A Book publisher has come up with an new and interesting idea for cook book and is looking forward to publish it.With so much of materials (like cooking and baking recipes) available online, they want to check if people are still interested in reading a cook book i.e., will it be profitable to publish a cookbook.
This Project compares top 1000 posts from two subreddit - Bookclub and Cooking from Reddit which is an American social news aggregation, web content rating, and discussion website. Bookclub is a discussion forum about all things related to books, authors, genres and recommendation of books. Cooking , as the name suggests is a discussion forum related to recipes, preparation and various cuisines and all things related to cooking.
In this Project, these two subreddits are explored to see if people in Bookclub and Cooking are discussing about cookbook, despite so many cooking/baking recipes available online.

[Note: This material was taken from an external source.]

Within ML-r²SCAN, Mg4Sb2O9 (space group P-3c1, no. 165) is found to have a me* in the ab plane of 0.38 m_e. Within ML-r²SCAN, Cd3Ta4O12F2 (space group R-3m) is found to have a me* in the ab plane of 0.52 m_e. Fe4Sb3P3Cl2O20 (space group I-42m, no. 121) was studied in ML-r²SCAN, where its me* in the ab plane equals 16.5 m_e. CdMg2Cs3Cl9 (space group P-3m1, no. 164) was studied in ML-r2SCAN+rVV10, where its me* in the ab plane equals 0.41 m_e. TiSrGe3O9 (space group P-6c2, no. 188) was studied in ML-r²SCAN, where its me* in the ab plane equals 4.2 m_e. Within ML-r2SCAN+rVV10, caesium antimonide (space group P63/mmc, no. 194) is found to have a me* in the ab plane of 0.231 m_e. Within ML-r²SCAN, Mg3WO6 (space group R-3) is found to have a me* in the ab plane of 3.5 m_e. Within ML-r2SCAN+rVV10, Cd2ClF3 (space group P-3m1) is found to have a me* in the ab plane of 0.42 m_e. Within ML-r2SCAN+rVV10, Ga3Rb2FrSi2 (space group R-3m, no. 166) is found to have a me* in the ab plane of 0.38 m_e. Within ML-r2SCAN+rVV10, Rb3Er3Zr2S10 (space group R-3m) is found to have a me* in the ab plane of 0.56 m_e. Within ML-r²SCAN, SnLaLiO4 (space group P4/nmm, no. 129) is found to have a me* in the ab plane of 0.46 m_e. ZnBaAsF (space group P4/nmm, no. 129) was studied in ML-r²SCAN, where its me* in the ab plane equals 0.151 m_e. SnCr2O4 (space group P41212, no. 92) was studied in ML-r2SCAN+U, where its me* in the ab plane equals 1.77 m_e. Within ML-r2SCAN+rVV10, InLa3S6 (space group R-3, no. 148) is found to have a me* in the ab plane of 1.32 m_e. PbCu2Br8 (space group I-4) was studied in ML-r²SCAN, where its me* in the ab plane equals 2.04 m_e. SrLa2O(BO3)2 (space group R-3c) was studied in ML-r²SCAN, where its me* in the ab plane equals 1.33 m_e.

- Data Collection and Cleaning
- Exploratory Data Analysis
- Pre Processing
- Modeling
- Inferential Visualizations
- Conclusions and Recommendation
Data is extracted from reddit website by webscrapping (-a technique to automatically access and extract large amounts of information from a website ) the subreddit Cooking and Bookclub and cleaned. The link to those jupter notebooks is as follows:
Click here to open notebook Cooking
Click here to open notebook Bookclub
This step involves the following:
- Import and Read data - Reading the csv file
- Data Dictionary - is specified below
- Data Visualization - Creating histogram and word cloud
- Baseline Accuracy - Calculation
Data Dictionary :
Feature | Type | Description |
---|---|---|
subreddit | int64 | specifies the type of subreddit |
selftext | object | post of the subreddit |
length | int64 | length of the post |
This step involves the following methods :
- Tokenizing - splitting data into distinct chunks
- Removing Stopwords- Removing commonly used words/stop words as they take up space and processing time
- Lemmatizing - return the base/dictionary form of a word
This step creates three models and compares them.
- Logistic Regression Model
- Naive Bayes Model
- Decision Tree Model
- Comapring Models
Train and Test Scores:
Model | Train Score | Test Score |
---|---|---|
Logistic Regression Model | 0.9980769230769231 | 0.9942418426103646 |
Naive Bayes Model | 0.9871794871794872 | 0.9846449136276392 |
Decision Tree Model | 0.9993589743589744 | 0.9328214971209213 |
Confusion Matrix Result:
Model | False Positives | False Negatives |
---|---|---|
Logistic Regression Model | 0 | 3 |
Naive Bayes Model | 8 | 0 |
Decision Tree Model | 20 | 15 |
- Creating a desicion tree with Labels
- Creating word clouds for subreddit - Bookclub and Cooking
By interpreting the nodes of Decision Tree structure, it is evident that approximately 330 posts in Cooking contains the word "book" and most of the post includes words related to books like chapter, read etc. On the other hand very minimal post in Bookclub have words related to cooking like recipe,meat,ingredient, oil etc. Based on this data it can be assumed that post in cooking forum might have referred to any recipe from a book and posts in Bookclub might be referring to any recipe in a cookbook but cannot be confirmed. Since reddit is a popular forum, top 1000 posts from subreddit 'Cooking and 'Bookclub' were explored. This analysis can be extended to more posts in the same subreddit, other related subreddit and other popular online discussion forum to get a better insight about cookbook, which will help to conclude about profitability of publishing an cook book worldwide.